Influential, but overlooked in favor of the people who covered her.

4 By Betty Everett – 1963 – Past Daily Soundbooth: Soul Patrol Edition

Influential, but overlooked in favor of the people who covered her.
Influential, but overlooked in favor of the people who covered her.

Click on the link here for Audio Player – 4 by Betty Everett – 1963 – Vee-Jay Records (session masters)

The history of Rock may not have exclusive rights to the stories of the overlooked and underrated, but they have more than their fair share of them.

Case in point – Betty Everett. Probably best known by most oldies aficionados for her trademark Shoop Shoop Song (It’s In His Kiss), which as been a staple of most 60’s Soul retrospectives since reissues began.

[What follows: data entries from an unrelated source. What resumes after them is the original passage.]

surface reaction Al(N(CH3)2)2I(ads) → Al(N(CH3)2)I(ads) + N(CH3)2(ads) on Al3Sc(111) with mixed Al/Sc termination; harmonic transition-state theory on r²SCAN+rVV10//rev-vdW-DF2 (remark: the same calculation in rev-vdW-DF2 missed its lab check on barriers); log₁₀ of the forward rate constant k_f (s⁻¹) at 200 °C: 6.3; log₁₀ of the forward rate constant k_f (s⁻¹) at 300 °C: 7.5; log₁₀ of the forward rate constant k_f (s⁻¹) at 400 °C: 8.4; log₁₀(k_−1/s⁻¹), reverse step, per site with θ = 1 for each reacting adsorbate, T = 300 °C: 7.2; log10 of the reaction probability per gas-surface collision at 300 °C: 0.0
elementary step CCHCHCO* + * → CHCHC* + CO* on Ru(0001); harmonic transition-state theory on optB88-vdW//rev-vdW-DF2 (remark: the same calculation in rev-vdW-DF2 missed its lab check on barriers; the saddle is mainly another motion than the bond's breaking); log₁₀ of the forward rate constant k_f (s⁻¹) at 200 °C: 5.5; log₁₀ of the forward rate constant k_f (s⁻¹) at 300 °C: 6.9; log₁₀ of the forward rate constant k_f (s⁻¹) at 400 °C: 7.8; log₁₀(k_−1/s⁻¹), reverse step, per site with θ = 1 for each reacting adsorbate, T = 300 °C: 2.1
bond scission of adsorbed CH2C(CH2)N that gives CH2CN* and CH2* on the Si-terminated (111) surface of CoSi2; harmonic transition-state theory on r²SCAN+rVV10//rev-vdW-DF2 (remark: the same calculation in rev-vdW-DF2 missed its lab check on barriers); log₁₀ of the forward rate constant k_f (s⁻¹) at 200 °C: -3.9; log₁₀ of the forward rate constant k_f (s⁻¹) at 300 °C: -0.8; log₁₀ of the forward rate constant k_f (s⁻¹) at 400 °C: 1.4; log₁₀(k_−1/s⁻¹), reverse step, per site with θ = 1 for each reacting adsorbate, T = 300 °C: 4.0
H2O + I → HI + OH reaction with all species adsorbed on Ir(111); harmonic transition-state theory on rev-vdW-DF2 (remark: this method missed its lab check on barriers); log₁₀(k_1/s⁻¹), forward step, per site with θ = 1 for each adsorbed reactant, T = 200 °C: -8.9; log₁₀(k_1/s⁻¹), forward step, per site with θ = 1 for each adsorbed reactant, T = 300 °C: -5.2; log₁₀(k_1/s⁻¹), forward step, per site with θ = 1 for each adsorbed reactant, T = 400 °C: -2.7; log₁₀(k_−1/s⁻¹), reverse step, per site with θ = 1 for each reacting adsorbate, T = 300 °C: 11.7
elementary step Rh(CH2CHCH)(CO)2* + * → Rh(CO)2* + CH2CHCH* on Rh(111); harmonic transition-state theory on r²SCAN+rVV10//rev-vdW-DF2 (remark: the same calculation in rev-vdW-DF2 missed its lab check on barriers; DFT didn't follow the whole path; the slab's lower magnetic state isn't used); log₁₀ of the forward rate constant k_f (s⁻¹) at 200 °C: 6.9; log₁₀ of the forward rate constant k_f (s⁻¹) at 300 °C: 8.0; log₁₀ of the forward rate constant k_f (s⁻¹) at 400 °C: 8.8; log₁₀(k_−1/s⁻¹), reverse step, per site with θ = 1 for each reacting adsorbate, T = 300 °C: 8.1
the reaction CH2C* + O* → CHC* + OH* on Mo(321); harmonic transition-state theory on r²SCAN+rVV10//rev-vdW-DF2 (remark: the same calculation in rev-vdW-DF2 missed its lab check on barriers); log₁₀(k_1/s⁻¹), forward step, per site with θ = 1 for each adsorbed reactant, T = 200 °C: 0.2; log₁₀(k_1/s⁻¹), forward step, per site with θ = 1 for each adsorbed reactant, T = 300 °C: 2.5; log₁₀(k_1/s⁻¹), forward step, per site with θ = 1 for each adsorbed reactant, T = 400 °C: 4.2; log₁₀(k_−1/s⁻¹), reverse step, per site with θ = 1 for each reacting adsorbate, T = 300 °C: 2.5
the reaction Mo(CH3C(CH2)(CH3)N)* → Mo* + CH3C(CH2)(CH3)N* on Mo/Si-terminated tetragonal MoSi2(110); harmonic transition-state theory on r²SCAN+rVV10//rev-vdW-DF2 (remark: the same calculation in rev-vdW-DF2 missed its lab check on barriers; the saddle has no imaginary mode on a rigid slab); log₁₀ of the forward rate constant k_f (s⁻¹) at 200 °C: 1.4; log₁₀ of the forward rate constant k_f (s⁻¹) at 300 °C: 3.4; log₁₀ of the forward rate constant k_f (s⁻¹) at 400 °C: 4.8; log₁₀(k_−1/s⁻¹), reverse step, per site with θ = 1 for each reacting adsorbate, T = 300 °C: 4.4
First-principles data

According to HSE, C7H9LiO9S (space group P-1) has a calculated Eg (direct) of 4.01 eV and a calculated SOC-corrected band gap of 4.01 eV.
According to HSE, C₁₀H₁₀Cl₂CoN₂O₂ (space group C2/c) has a calculated Eg (direct) of 4.02 eV.
At the HSE level, Ba₃Gd₂IrO₉ (space group P-3m1) shows a calculated Eg (direct) of 1.71 eV.
According to HSE, Cs₃Mg₂GeBr₉ (space group P-3m1) has a calculated Eg (direct) of 3.84 eV and a calculated SOC-corrected band gap of 3.21 eV.
At the HSE level, CsPb2MnCl8 (space group P-1) shows a calculated Eg (direct) of 2.11 eV and a calculated SOC-corrected band gap of 2.06 eV.
According to HSE, NaGdHgF₆ (space group P3) has a calculated Eg (direct) of 5.58 eV and a calculated SOC-corrected band gap of 5.18 eV.
At the HSE level, Cs4Mg2PbSn (space group Amm2) shows a calculated Eg (direct) of 0.52 eV, a calculated SOC-corrected band gap of 0.45 eV and a calculated spin-orbit-corrected direct band-gap energy of 0.52 eV.
At the HSE level, NaTmBr₄ (space group P2/m) (remark: 4f levels left out) shows a calculated Eg (direct) of 4.54 eV.
At the HSE level, K₂MgGeSe₄ (space group I-42m) shows a calculated Eg (direct) of 2.97 eV and a calculated SOC-corrected band gap of 2.81 eV.
According to HSE, LiTl₂MnBr₅ (space group Cmc2₁) has a calculated Eg (direct) of 3.72 eV and a calculated SOC-corrected band gap of 2.97 eV.
At the HSE level, ErAuO₃ (space group P2₁/m) (remark: 4f levels left out) shows a calculated Eg (direct) of 2.72 eV, a calculated SOC-corrected band gap of 2.68 eV and a calculated spin-orbit-corrected direct band-gap energy of 2.78 eV.
According to GW (G0W0 from r²SCAN), β-Co₂As₂O₇ has a calculated Eg (direct) of 3.41 eV, a calculated SOC-corrected band gap of 3.41 eV, a Z(VBM) of 0.69 and a Z_CBM of 0.81.
At the HSE level, trigonal Mg₃As₂ shows a calculated Eg (direct) of 1.73 eV and a calculated SOC-corrected band gap of 1.51 eV. Experiment gives Mg3As2 (cubic, Ia-3) a band gap of 2.6 eV.
According to HSE, K₂ZrRe₂N₆ (space group C2/m) has a calculated Eg (direct) of 2.07 eV, a calculated SOC-corrected band gap of 1.40 eV and a calculated spin-orbit-corrected direct band-gap energy of 2.04 eV.
At the HSE level, KVO₂(SO₄)·H₂O (space group P2₁2₁2₁) shows a calculated Eg (direct) of 3.08 eV and a calculated SOC-corrected band gap of 3.08 eV.
At the HSE level, CsRb₂F₃ (space group Immm) shows a calculated Eg (direct) of 7.31 eV and a calculated SOC-corrected band gap of 7.29 eV.
At the HSE level, InIrO₄ (space group P2/c) shows a calculated Eg (direct) of 0.81 eV.
According to HSE, BaNiRu₂O₈ (space group C2/m) has a calculated Eg (direct) of 2.14 eV.
According to HSE, HgSnBrCl (space group Pm) has a calculated Eg (direct) of 2.01 eV, a calculated SOC-corrected band gap of 1.51 eV and a calculated spin-orbit-corrected direct band-gap energy of 1.88 eV.
At the HSE level, BaSnSiS₄ (space group P2₁/m) shows a calculated Eg (direct) of 2.56 eV, a calculated SOC-corrected band gap of 2.43 eV and a calculated spin-orbit-corrected direct band-gap energy of 2.53 eV.
According to HSE, Sr₂CuO₂ICl (space group I4mm) has a calculated Eg (direct) of 2.68 eV and a calculated SOC-corrected band gap of 2.68 eV.
According to GW (G0W0 from r²SCAN), olivine-type CaYGaO4 (space group Pnma) has a calculated Eg (direct) of 6.17 eV, a Z(VBM) of 0.78, a Z_CBM of 0.85, a calculated SOC-corrected band gap of 6.16 eV and a calculated spin-orbit-corrected direct band-gap energy of 6.16 eV.
At the HSE level, NaLiPr₂Te₄ (space group P2/m) (remark: 4f levels left out) shows a calculated Eg (direct) of 1.53 eV, a calculated SOC-corrected band gap of 1.27 eV and a calculated spin-orbit-corrected direct band-gap energy of 1.27 eV.
At the HSE level, C₁₀H₆O₄N₄ (space group Fmmm) shows a calculated Eg (direct) of 2.96 eV and a calculated SOC-corrected band gap of 2.95 eV.
At the r²SCAN level, CaLuIO₆ (space group P-31c) shows a calculated Eg (direct) of 3.42 eV and a calculated SOC-corrected band gap of 3.21 eV.
According to HSE, Na2HgNiF7 (space group Imma) has a calculated Eg (direct) of 3.34 eV and a calculated SOC-corrected band gap of 3.27 eV.
According to HSE, TiBr₃ (space group P-1) has a calculated Eg (direct) of 2.39 eV.
At the HSE level, C₁₂H₃₂CuF₂N₄O₄ (space group P-1) shows a calculated Eg (direct) of 4.84 eV.
At the r²SCAN level, RbPb (space group I4₁/acd) shows a calculated Eg (direct) of 0.89 eV and a calculated SOC-corrected band gap of 0.71 eV.
According to r²SCAN+rVV10, K₃NdAc₂Se₆ (space group C2/m) (remark: 4f levels left out) has a calculated Eg (direct) of 2.69 eV, a calculated SOC-corrected band gap of 2.42 eV and a calculated spin-orbit-corrected direct band-gap energy of 2.56 eV.
According to HSE, CsNaWS₄ (space group P2₁/m) has a calculated Eg (direct) of 2.82 eV, a calculated SOC-corrected band gap of 2.65 eV and a calculated spin-orbit-corrected direct band-gap energy of 2.82 eV.
According to r²SCAN, CaCu₂F₈ (space group I422) has a calculated Eg (direct) of 1.90 eV.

She recorded a substantial amount and recorded a lot of memorable songs. Trouble was, most of them were covered by other artists who went on to score massive hits from them, with Betty Everett receiving little more than a passing nod. Her first single for Vee-Jay was a minor 1963 hit, You’re No Good, which was recorded by a number of artists and became a smash hit for Linda Ronstadt. However, Betty did the original.

Tonight, as part of our occasional Soundbooth feature – I’m running four songs featuring Betty Everet during her Vee-Jay tenure. You’re No Good, I Can’t Hear You, Can I Get To Know You and The Shoop-Shoop Song.

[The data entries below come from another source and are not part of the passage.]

First-principles data

With LAK on r²SCAN geometries, we obtain for an In atom (neighbours O at 2.06, 2.09, 2.13, 2.15 and 2.18 Å; nearest metal Ga at 2.88 Å; 4.7 Å from the defect) at an O vacancy holding one H (charge 0; as H on metal; the missing O was bonded to 2 In and 1 Ga; nearest metals In at 1.9 Å, In at 2.0 Å, Ga at 2.7 Å, In at 3.4 Å and In at 3.6 Å) in a-InGaO (In:Ga = 2:1) (remark: a learned potential made the glass; it may ionize in a larger cell; this form is never the stable one in HSE06) a net s spin on the atom (in its PAW sphere) of 0.004 electrons, a net p spin on the atom (in its PAW sphere) of 0.000 electrons and a net d spin on the atom (in its PAW sphere) of 0.001 electrons.
Calculations on an In atom (neighbours O at 2.05, 2.10, 2.15, 2.18 and 2.26 Å; nearest metal Zn at 3.06 Å; 5.45 Å from the defect) at an O vacancy (charge +1; the missing O was bonded to 3 Zn; nearest metals Zn at 1.9 Å, Zn at 1.9 Å, Zn at 2.5 Å, Zn at 3.0 Å and Zn at 3.0 Å) in a-InGaZnO (In:Ga:Zn = 1:1:4) with r2SCAN (remark: a learned potential made the glass; it may ionize in a larger cell; this form is never the stable one in HSE06) yield a net s spin on the atom (in its PAW sphere) of 0.005 electrons, a net p spin on the atom (in its PAW sphere) of 0.002 electrons and a net d spin on the atom (in its PAW sphere) of 0.000 electrons.
With r2SCAN, we obtain for an In atom (neighbours O at 2.08, 2.14, 2.21 and 2.29 Å; nearest metal Zn at 2.81 Å; 1.78 Å from the defect) with the most spin in its sphere at an O vacancy (charge +1; the missing O was bonded to 1 In, 1 Ga and 1 Zn; nearest metals In at 1.8 Å, Ga at 2.2 Å, Zn at 2.2 Å, Zn at 2.8 Å and Ga at 3.0 Å) in a-InGaZnO4 model prepared by cooling at 3 K/ps (remark: a learned potential made the glass; it may ionize in a larger cell; this form is never the stable one in HSE06) a net s spin on the atom (in its PAW sphere) of 0.095 electrons, a net p spin on the atom (in its PAW sphere) of 0.040 electrons and a net d spin on the atom (in its PAW sphere) of 0.007 electrons.
With r2SCAN, we obtain for an In atom (neighbours O at 2.15, 2.15, 2.20, 2.21, 2.28 and 2.32 Å; nearest metal Zn at 3.11 Å; 3.64 Å from the defect) at interstitial H (charge 0; as H on metal; nearest metals Zn at 1.7 Å, In at 2.1 Å, Zn at 2.4 Å, Zn at 2.9 Å and In at 3.0 Å) in a-InZnO (In:Zn = 1:1) (remark: a learned potential made the glass; the structure isn't a minimum in HSE06; this form is never the stable one in HSE06) a net s spin on the atom (in its PAW sphere) of -0.001 electrons, a net p spin on the atom (in its PAW sphere) of -0.001 electrons and a net d spin on the atom (in its PAW sphere) of 0.000 electrons.
Calculations on an In atom (neighbours O at 2.08, 2.11, 2.16, 2.18 and 2.23 Å; nearest metal In at 3.30 Å; 2.34 Å from the defect) at an O vacancy (charge +1; the missing O was bonded to 4 In; nearest metals In at 2.2 Å, In at 2.3 Å, In at 2.4 Å, In at 2.5 Å and In at 3.2 Å) in a-InGaZnO (In:Ga:Zn = 4:2:3) with r2SCAN (remark: a learned potential made the glass; it may ionize in a larger cell; this form is never the stable one in HSE06) yield a net s spin on the atom (in its PAW sphere) of 0.015 electrons, a net p spin on the atom (in its PAW sphere) of 0.006 electrons and a net d spin on the atom (in its PAW sphere) of 0.004 electrons.
Calculations on an O atom (neighbours Zn at 1.84 Å (which has 3 O), Zn at 1.97 Å (4 O), Zn at 1.98 Å (5 O); 3.31 Å from the defect) at an O vacancy (charge +1; the missing O was bonded to 2 In and 2 Zn; nearest metals Zn at 2.0 Å, In at 2.1 Å, In at 2.3 Å, Zn at 2.4 Å and In at 3.2 Å) in a-InGaZnO (In:Ga:Zn = 1:1:2) with HSE06 on r²SCAN geometries (remark: a learned potential made the glass; this form is never the stable one in HSE06) yield a net s spin on the atom (in its PAW sphere) of 0.003 electrons and a net p spin on the atom (in its PAW sphere) of 0.046 electrons.
With HSE06 on r²SCAN geometries, we obtain for an O atom (neighbours In at 2.11 Å (which has 5 O), In at 2.15 Å (5 O), In at 2.19 Å (6 O); 2.65 Å from the defect) at an O vacancy holding one H (charge 0; as H on metal; the missing O was bonded to 3 In and 1 Zn; nearest metals In at 1.9 Å, Ga at 1.9 Å, In at 2.5 Å, In at 3.0 Å and Zn at 3.0 Å) in a-InGaZnO (In:Ga:Zn = 4:1:1) (remark: a learned potential made the glass; the structure isn't a minimum in HSE06; it may ionize in a larger cell; this form is never the stable one in HSE06) a net s spin on the atom (in its PAW sphere) of 0.005 electrons and a net p spin on the atom (in its PAW sphere) of 0.070 electrons.
With HSE06 on r²SCAN geometries, we obtain for an O atom (neighbours Ga at 1.79 Å (which has 3 O), Zn at 1.91 Å (4 O), Zn at 2.07 Å (4 O); 1.72 Å from the defect) at an O vacancy holding one H (charge 0; as H on metal; the missing O was bonded to 2 Ga and 1 Zn; nearest metals Zn at 1.6 Å, Ga at 1.9 Å, Ga at 2.2 Å, Zn at 3.3 Å and Zn at 3.6 Å) in amorphous Ga-Zn oxide (Ga:Zn = 2:1) (remark: a learned potential made the glass; this form is never the stable one in HSE06) a net s spin on the atom (in its PAW sphere) of 0.004 electrons and a net p spin on the atom (in its PAW sphere) of 0.095 electrons.
Calculations on an O atom (neighbours Zn at 1.99 Å (which has 4 O), In at 2.16 Å (6 O), In at 2.19 Å (5 O), Ga at 2.21 Å (5 O); 3.92 Å from the defect) at an O vacancy holding one H (charge 0; as H on metal; the missing O was bonded to 3 In and 1 Zn; nearest metals In at 1.8 Å, Zn at 2.1 Å, In at 2.2 Å, In at 2.4 Å and Ga at 3.3 Å) in amorphous In-Ga-Zn oxide (In:Ga:Zn = 2:1:1) with r2SCAN (remark: a learned potential made the glass; it may ionize in a larger cell; this form is never the stable one in HSE06) yield a net s spin on the atom (in its PAW sphere) of 0.009 electrons and a net p spin on the atom (in its PAW sphere) of 0.081 electrons.
With r2SCAN, we obtain for an O atom (neighbours Ga at 1.84 Å (which has 4 O), Ga at 1.86 Å (3 O), Ga at 2.13 Å (5 O); 3.26 Å from the defect) at an O vacancy (charge +1; the missing O was bonded to 2 Ga; nearest metals Ga at 1.8 Å, Ga at 1.9 Å, Ga at 2.6 Å, Ga at 3.6 Å and Ga at 3.6 Å) in Ga2O3 (amorphous) (remark: a learned potential made the glass; the structure isn't a minimum in HSE06; this form is never the stable one in HSE06) a net s spin on the atom (in its PAW sphere) of 0.002 electrons and a net p spin on the atom (in its PAW sphere) of 0.036 electrons.
With r2SCAN, we obtain for an O atom (neighbours Ga at 2.00 Å (which has 5 O), Zn at 2.15 Å (5 O), In at 2.16 Å (4 O), In at 2.44 Å (6 O); 3.36 Å from the defect) at an O vacancy (charge +1; the missing O was bonded to 3 In and 1 Zn; nearest metals In at 2.0 Å, Zn at 2.1 Å, In at 2.2 Å, In at 2.6 Å and Zn at 3.6 Å) in a-InGaZnO (In:Ga:Zn = 2:1:2) (remark: a learned potential made the glass; this form is never the stable one in HSE06) a net s spin on the atom (in its PAW sphere) of 0.004 electrons and a net p spin on the atom (in its PAW sphere) of 0.044 electrons.
With LAK on r²SCAN geometries, we obtain for a Zn atom (neighbours O at 1.97, 2.02, 2.02 and 2.22 Å; H at 1.67 Å; nearest metal Zn at 2.86 Å; 1.67 Å from the defect) at interstitial H (charge 0; as H on metal; nearest metals Zn at 1.7 Å, Zn at 1.7 Å, Zn at 2.6 Å, Zn at 2.8 Å and Zn at 2.9 Å) in amorphous In-Zn oxide (In:Zn = 1:5) (remark: a learned potential made the glass; this form is never the stable one in HSE06) a net s spin on the atom (in its PAW sphere) of -0.009 electrons, a net p spin on the atom (in its PAW sphere) of 0.004 electrons and a net d spin on the atom (in its PAW sphere) of 0.083 electrons.
With HSE06 on r²SCAN geometries, we obtain for a Ga atom (neighbours O at 1.85, 1.88, 1.90 and 2.28 Å; nearest metal Ga at 2.91 Å; 4.4 Å from the defect) with the most spin in its sphere at an O vacancy holding one H (charge 0; as H on metal; the missing O was bonded to 3 Ga; nearest metals Ga at 1.8 Å, Ga at 1.9 Å, Ga at 2.3 Å, Ga at 2.9 Å and Ga at 3.3 Å) in a-GaZnO (Ga:Zn = 5:1) (remark: a learned potential made the glass; this form is never the stable one in HSE06) a net s spin on the atom (in its PAW sphere) of 0.089 electrons, a net p spin on the atom (in its PAW sphere) of 0.098 electrons and a net d spin on the atom (in its PAW sphere) of 0.015 electrons.
Calculations on an In atom (neighbours O at 2.06, 2.09, 2.10 and 2.18 Å; nearest metal In at 3.20 Å; 2.05 Å from the defect) at an O vacancy (charge +1; the missing O was bonded to 3 In; nearest metals In at 1.7 Å, In at 2.1 Å, In at 2.7 Å, In at 3.0 Å and In at 3.5 Å) in a-InGaZnO (In:Ga:Zn = 10:1:1) with HSE06 on r²SCAN geometries (remark: a learned potential made the glass; the structure isn't a minimum in HSE06; this form is never the stable one in HSE06) yield a net s spin on the atom (in its PAW sphere) of 0.015 electrons, a net p spin on the atom (in its PAW sphere) of 0.031 electrons and a net d spin on the atom (in its PAW sphere) of 0.013 electrons.
With LAK on r²SCAN geometries, we obtain for an O atom (neighbours Ga at 1.80 Å (which has 3 O), Zn at 1.98 Å (4 O), In at 2.13 Å (6 O); 2.23 Å from the defect) at an O vacancy (charge +1; the missing O was bonded to 2 In and 1 Ga; nearest metals Ga at 1.7 Å, In at 2.2 Å, In at 2.4 Å, Ga at 3.2 Å and Zn at 3.4 Å) in a-InGaZnO (In:Ga:Zn = 3:1:2) (remark: a learned potential made the glass; it may ionize in a larger cell; this form is never the stable one in HSE06) a net s spin on the atom (in its PAW sphere) of 0.005 electrons and a net p spin on the atom (in its PAW sphere) of 0.059 electrons.
With r2SCAN, we obtain for an In atom (neighbours O at 2.14, 2.15, 2.16, 2.18, 2.39 and 2.46 Å; H at 2.13 Å; nearest metal Zn at 2.99 Å; 2.13 Å from the defect) at interstitial H (charge 0; as H on metal; nearest metals Zn at 1.7 Å, Zn at 1.9 Å, In at 2.1 Å, In at 2.7 Å and Zn at 3.1 Å) in a-InZnO (In:Zn = 1:3) (remark: a learned potential made the glass; the structure isn't a minimum in HSE06; this form is never the stable one in HSE06) a net s spin on the atom (in its PAW sphere) of -0.004 electrons, a net p spin on the atom (in its PAW sphere) of 0.003 electrons and a net d spin on the atom (in its PAW sphere) of 0.008 electrons.
Calculations on a Ga atom (neighbours O at 1.90, 1.90, 1.97, 1.99 and 2.02 Å; nearest metal Ga at 2.88 Å; 5.86 Å from the defect) at an O vacancy holding one H (charge 0; as H on metal; the missing O was bonded to 3 Ga; nearest metals Ga at 1.7 Å, Ga at 1.9 Å, Ga at 2.2 Å, In at 3.1 Å and Ga at 3.4 Å) in amorphous In-Ga oxide (In:Ga = 1:5) with LAK on r²SCAN geometries (remark: a learned potential made the glass; this form is never the stable one in HSE06) yield a net s spin on the atom (in its PAW sphere) of 0.008 electrons, a net p spin on the atom (in its PAW sphere) of 0.007 electrons and a net d spin on the atom (in its PAW sphere) of 0.001 electrons.
With LAK on r²SCAN geometries, we obtain for an O atom (neighbours Zn at 1.98 Å (which has 4 O), Ga at 2.00 Å (3 O), Zn at 2.06 Å (4 O), Zn at 2.31 Å (4 O); 4.35 Å from the defect) at an O vacancy holding one H (charge 0; as H on metal; the missing O was bonded to 1 Ga and 3 Zn; nearest metals Zn at 1.7 Å, Zn at 1.9 Å, Zn at 2.3 Å, Ga at 2.7 Å and Zn at 3.3 Å) in a-GaZnO (Ga:Zn = 1:2) (remark: a learned potential made the glass; this form is never the stable one in HSE06) a net s spin on the atom (in its PAW sphere) of 0.016 electrons and a net p spin on the atom (in its PAW sphere) of 0.094 electrons.
Calculations on an O atom (neighbours Ga at 1.82 Å (which has 4 O), Ga at 1.98 Å (5 O), In at 2.11 Å (5 O); 2.43 Å from the defect) at an O vacancy (charge +1; the missing O was bonded to 1 In and 2 Ga; nearest metals Ga at 1.8 Å, Ga at 2.0 Å, In at 2.3 Å, In at 3.3 Å and Ga at 3.5 Å) in a-InGaO (In:Ga = 1:2) with r2SCAN (remark: a learned potential made the glass; it may ionize in a larger cell; this form is never the stable one in HSE06) yield a net s spin on the atom (in its PAW sphere) of 0.008 electrons and a net p spin on the atom (in its PAW sphere) of 0.040 electrons.
With HSE06 on r²SCAN geometries, we obtain for an O atom (neighbours Ga at 1.83 Å (which has 4 O), Ga at 1.86 Å (4 O); H at 2.22 Å; 2.22 Å from the defect) at interstitial H (charge 0; as H on metal; nearest metals Zn at 1.7 Å, Ga at 2.1 Å, Ga at 2.6 Å, Ga at 2.7 Å and Ga at 3.1 Å) in a-InGaZnO (In:Ga:Zn = 1:4:1) (remark: a learned potential made the glass; this form is never the stable one in HSE06) a net s spin on the atom (in its PAW sphere) of 0.004 electrons and a net p spin on the atom (in its PAW sphere) of 0.075 electrons.
With HSE06 on r²SCAN geometries, we obtain for an In atom (neighbours O at 2.07, 2.07, 2.16, 2.19 and 2.26 Å; nearest metal Ga at 3.02 Å; 2.3 Å from the defect) at an O vacancy (charge +1; the missing O was bonded to 1 In and 2 Ga; nearest metals Ga at 1.8 Å, In at 2.3 Å, Ga at 2.6 Å, Ga at 3.4 Å and Ga at 3.8 Å) in a-InGaZnO (In:Ga:Zn = 2:3:1) (remark: a learned potential made the glass; this form is never the stable one in HSE06) a net s spin on the atom (in its PAW sphere) of 0.014 electrons, a net p spin on the atom (in its PAW sphere) of 0.009 electrons and a net d spin on the atom (in its PAW sphere) of 0.003 electrons.
Calculations on an O atom (neighbours Zn at 2.05 Å (which has 5 O), In at 2.17 Å (4 O), In at 2.22 Å (4 O), In at 2.23 Å (5 O); 1.99 Å from the defect) at an O vacancy (charge +1; the missing O was bonded to 2 In and 1 Zn; nearest metals In at 1.6 Å, Zn at 2.1 Å, In at 2.5 Å, In at 2.6 Å and Zn at 2.7 Å) in a-InZnO (In:Zn = 5:1) with r2SCAN (remark: a learned potential made the glass; it may ionize in a larger cell; this form is never the stable one in HSE06) yield a net s spin on the atom (in its PAW sphere) of 0.010 electrons and a net p spin on the atom (in its PAW sphere) of 0.078 electrons.
Calculations on an O atom (neighbours Ga at 1.83 Å (which has 2 O), Ga at 1.87 Å (4 O), Ga at 1.90 Å (5 O); 2.84 Å from the defect) at an O vacancy holding one H (charge 0; as H on metal; the missing O was bonded to 2 In and 1 Ga; nearest metals Ga at 1.9 Å, In at 2.0 Å, In at 2.3 Å, Ga at 3.3 Å and Zn at 3.4 Å) in a-InGaZnO (In:Ga:Zn = 3:2:1) with r2SCAN (remark: a learned potential made the glass; it may ionize in a larger cell; this form is never the stable one in HSE06) yield a net s spin on the atom (in its PAW sphere) of 0.007 electrons and a net p spin on the atom (in its PAW sphere) of 0.061 electrons.
With HSE06 on r²SCAN geometries, we obtain for a Zn atom (neighbours O at 1.94, 1.98 and 2.05 Å; nearest metal Ga at 2.55 Å; 1.72 Å from the defect) at an O vacancy (charge +1; the missing O was bonded to 1 Ga and 2 Zn; nearest metals Ga at 1.6 Å, Zn at 1.7 Å, Zn at 2.6 Å, Ga at 3.0 Å and Zn at 3.7 Å) in a-InGaZnO (In:Ga:Zn = 1:3:6) (remark: a learned potential made the glass; this form is never the stable one in HSE06) a net s spin on the atom (in its PAW sphere) of 0.074 electrons, a net p spin on the atom (in its PAW sphere) of 0.074 electrons and a net d spin on the atom (in its PAW sphere) of 0.009 electrons.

If they sound a little different from what you’ve been used to hearing, it’s because they are from the original multi-track session masters and most likely haven’t been heard that way in a very long time.

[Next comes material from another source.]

2H-tungsten diselenide (space group P6<sub>3</sub>/mmc), In-for-W substitution (InW), at the chemical-potential limit giving the lowest formation energy, Δμ(In) = -1.68 eV, Δμ(W) = -1.83 eV (elemental references) by r2SCAN+rVV10 with HSE06 band edges (remark: not checked against measurements) => formation energy with Fermi level at valence band top (charge +1) 3.80 eV, formation energy with Fermi level at valence band top (charge 0) 3.68 eV, formation energy with Fermi level at valence band top (charge -1) 4.31 eV, formation energy with Fermi level at valence band top (charge -2) 5.42 eV, formation energy with Fermi level at valence band top (charge -3) 6.95 eV, formation energy with Fermi level in mid gap 3.56 eV
ferroelectric orthorhombic zirconium dioxide, Er-for-Zr substitution (ErZr), at the chemical-potential limit giving the lowest formation energy, Δμ(Er) = -8.12 eV, Δμ(Zr) = -8.99 eV (elemental references) by r2SCAN with HSE06 band edges (remark: the guest's 4f shell is frozen; not checked against measurements) => formation energy with Fermi level at valence band top (charge +1) 1.08 eV, formation energy with Fermi level at valence band top (charge -1) 2.55 eV, formation energy with Fermi level in mid gap -0.20 eV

So if you’re familiar with Betty Everett, you may not be all that familiar with these. If you’re not familiar with Betty Everett, have a listen to one of the bright lights of 60s Soul, who left too soon and was overlooked in the process.

Another taste of what we do every day – and do a lot of on the weekends: Music – new music, old music, Classical Music, Experimental music, Jazz Music, Soul Music – all music. If you’re enjoying this (as it appears a lot of you do), then please consider chipping in a few bucks to help us keep up the restoration, preservation and sharing of these rarities. We’re not asking a lot from a few of you, but it would be great to get a little for all of you – maybe the price of a Starbucks? Whatever you can afford, please make your Tax Deductible Contribution this weekend and help us make history happen and stay alive. Just click on the headline below our Piano Playing/Singing Mascot and make your voice heard.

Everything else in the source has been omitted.